The system would then be organised around topics/sub-topics and trails. A trail can branch into different subjects.
Let’s illustrate with an example.
Topic: Annual Financial Report
The business record of the final topic would reside in the top of several sub-topics.
An incomplete list could include Financial Performance, Sales Statistics and Investments.
The team working on the report would then access different systems and collect a myriad of information to go into the report. Each journey would be recorded in a trail of evidence and journaled, and signed by the Record Signatories, and the evidence attached to trail.
The CEO can then be confident that any number written into the report has been verified, and if they wish, they can see the evidence for themselves. The Process/Business Owner can also verify the process and sight the evidence collected within their ownership but not data that is not for their eyes to see. The public can see the report at the right time, and can independently verify that the evidence was collected, along with public notes, but cannot see the artifacts.
If the company is requested to show evidence of backing their report, then an Auditor Role can be created to access specific trails, and one would anticipate that the likelihood of an audit would be inversely proportional to the rigor of the evidence trail.
A second prominent topic could be Data Integrity. This can be a generic topic to systemically perform checksums in systems of record and report on any issues. Each system can have its own trail and branches to validate data in significant date ranges. The process would create digests of specific views that are expected to remain immutable. Any inappropriate change to the data would be flagged on repeating the process, in which case the System Owner would be able to inspect data against a back-up and rectify specific changes.
Trail: Sales --> Branch: Historic Sales
--> FY23-01: Original: Check 1 = Valid: Check 2 = Valid
--> FY23-02: Original: Check 1 = Invalid
--> FY23-03: Original: Check 1 = Pending
As illustrated, the system seems to have an issue where the data for February changed in March, the System Owner would need to create a rectification action, and either have a Record Signatory confirm the data change was legitimate to reset the Original or correct the records that changed from comparing it to a back-up.
Suppose there was an error in the month of February and the record Signatory has confirmed the changes are legitimate, given our records are immutable then a rectification can be recorded in the trail.

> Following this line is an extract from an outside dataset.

With r2SCAN+rVV10, we obtain for a polar o-phase (Pca21) Hf0.5Zr0.5O2 (101) film with 5 layers of metal ions and vacuum on both sides (clean slab, c as the polar axis, Hf layers alternating with Zr layers) (remark: not checked against measurements; it may have no barrier to the lower form; only metastable) a vacuum level difference between the polar faces (positive minus negative) of -1.02 eV.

--> FY23-02: Original: Check 1 = Invalid: Original Replaced (signed by user): Check 2 = Valid.
In this scenario the auditor has successfully identified and corrected the data. If this was a valid reason, no further action is required. If the person responsible for the data is concerned about fraud, the back-ups can be retrieved for investigation. An example of fraud could be changing order values at the time of calculating sales commission. In both scenarios, the auditing task is performed immediately so that at year end, the confidence of its veracity is high.
Conclusion
Whist the premiss that a rogue employee will create a criminal mastermind script is a lesser threat (although similar fraud has happened in the past), in imagining such scenario, and exploring a systemic approach to create of evidence of data veracity and identifying tempering, it has been surprisingly fun to me.
With minimal impact to operational processes and with the ability to streamline that auditing activates, such an approach can use cryptograph to prove the integrity of key data.
Businesses can benefit from the increased trust in their brand due to the level of transparency afforded. It’s worth noting that the decoupled nature of the architecture resulting in minimal performance penalties to operational systems and minimal development effort for the target systems.
Whist this solution is only hypothetical, AWS services such as Amazon Quantum Ledger Database, Amazon S3 and AWS Lambda can work together to make-up the basis of such an application.